With the normal virtualization, do you mean the arm virtualization which works at PL2? Do you mean we can achieve the same secured or normal isolation level with normal virtualization as we would have achieved with the Trustzone?As our main goal is to execute the normal application( cryptographic work) in the secure world compared to the normal world.
If yes, how can we achieve a normal and secure world in virtualization? Can you provide any references or anything to achieve this from scratch if possible?



Best,
Divya.

On Wed, Mar 1, 2023 at 4:52 PM Michael Grunditz <michael.grunditz@gmail.com> wrote:
On Wed, 1 Mar 2023 at 11:20, Stefan Kalkowski
<stefan.kalkowski@genode-labs.com> wrote:
>
> Hello Divya,
>
> my colleague Norman raised the reasonable question, why don't you use
> virtualization for your use-case instead of TrustZone?
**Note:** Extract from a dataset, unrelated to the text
Calculated properties

At the HSE06 level, Al4PAs2Sb (I-4) (on the lattice of Ga4PAs2Sb) shows a theoretical E$_{g}$ (direct) of 1.742 eV. According to HSE06, Zn3CdSSe3 (R3m) (remark: doubtful: it includes the strain energy of another functional's geometry) has a heat of formation of -0.57 eV/atom. According to PET-OMAD-S (machine-learned potential), In5Br3I2 (C2/m) has a bulk modulus B of 16 GPa. According to rSCAN, tetragonal ScCoRhSi$_{2}$ (I-4m2) has a V/N of 14.5 Å3/atom. At the GAM level, LiIn2PS2 (I-4m2) shows an electron effective mass of 0.19 m_0. At the r²SCAN+SOC level, orthorhombic Ba$_{2}$Sr$_{3}$Pd (Immm) (-0.8% biaxial strain in the (001) plane) shows an electronic DOS in a window of about ±0.2 eV centered on the Fermi energy of 0.883 states/eV per atom, an elastic strain energy of 0.602 meV/atom and a mean biaxial stress (tension positive) of -0.255 GPa. At the MACE-MPA-0 (machine-learned potential) level, orthorhombic HfMo$_{2}$O (Cmmm) (remark: doubtful: it relaxed to a cell whose proportions differ from the given one's by over 8%) shows a minimum optical phonon frequency ω$_{min}$ at the Γ point (imaginary modes negative) of -105.8 cm-1. According to HSE06, orthorhombic K$_{2}$AuAs (Cmcm) has an electron effective mass of 0.31 m_0. According to r²SCAN, cubic SrPd$_{4}$Ag (F-43m) has a unit-cell edge length a of 7.620 angstrom, a mass per unit volume of 9.327 g/cc and an average nearest-neighbor distance of 2.842 angstrom. At the PET-OMat-S (machine-learned potential) level, monoclinic Ba$_{4}$PI$_{4}$Br (C2/m) (+0.8% biaxial strain in the (100) plane) shows an elastic strain energy of 0.581 meV/atom and a mean biaxial stress (tension positive) of 0.236 GPa. At the PET-MAD-S 1.6 (machine-learned potential) level, monoclinic ordered Ta$_{0.75}$Nb$_{0.25}$Ga (Cm) shows a heat of formation of -0.29 eV/atom. According to WC, cubic La$_{4}$O (Pm-3m) (-2.4% biaxial strain in the (110) plane) has an electronic DOS in a window of about ±0.2 eV centered on the Fermi energy of 1.075 states/eV per atom.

It is much more
> appropriated, and already supported.
>
> Regards
> Stefan
>
This is the only sensible option. As Stefan explained; it is very
large amount of work to device
some kind of secure vmm from scratch. It is possible to overwrite ATF
and run "simple" functions
from the new exception table.

Another option is to use something I have tinkered with. I use a
dedicated CPU core and since
it is started without any EL switching it can run , in the background
behind Genode, and can be kept
secure. In order to communicate with it you probably need to do a
exception vector for the CPU
cores Genode runs on. When all is setup , you can message your crypto
routines running on
the dedicated CPU core by doing SVC calls and in the vector entries
use the soc's mailboxing.

But, *really*, "normal" virtualization is  the best option. Every
other option requires a
lot of assembly and would step away from Genodes software design.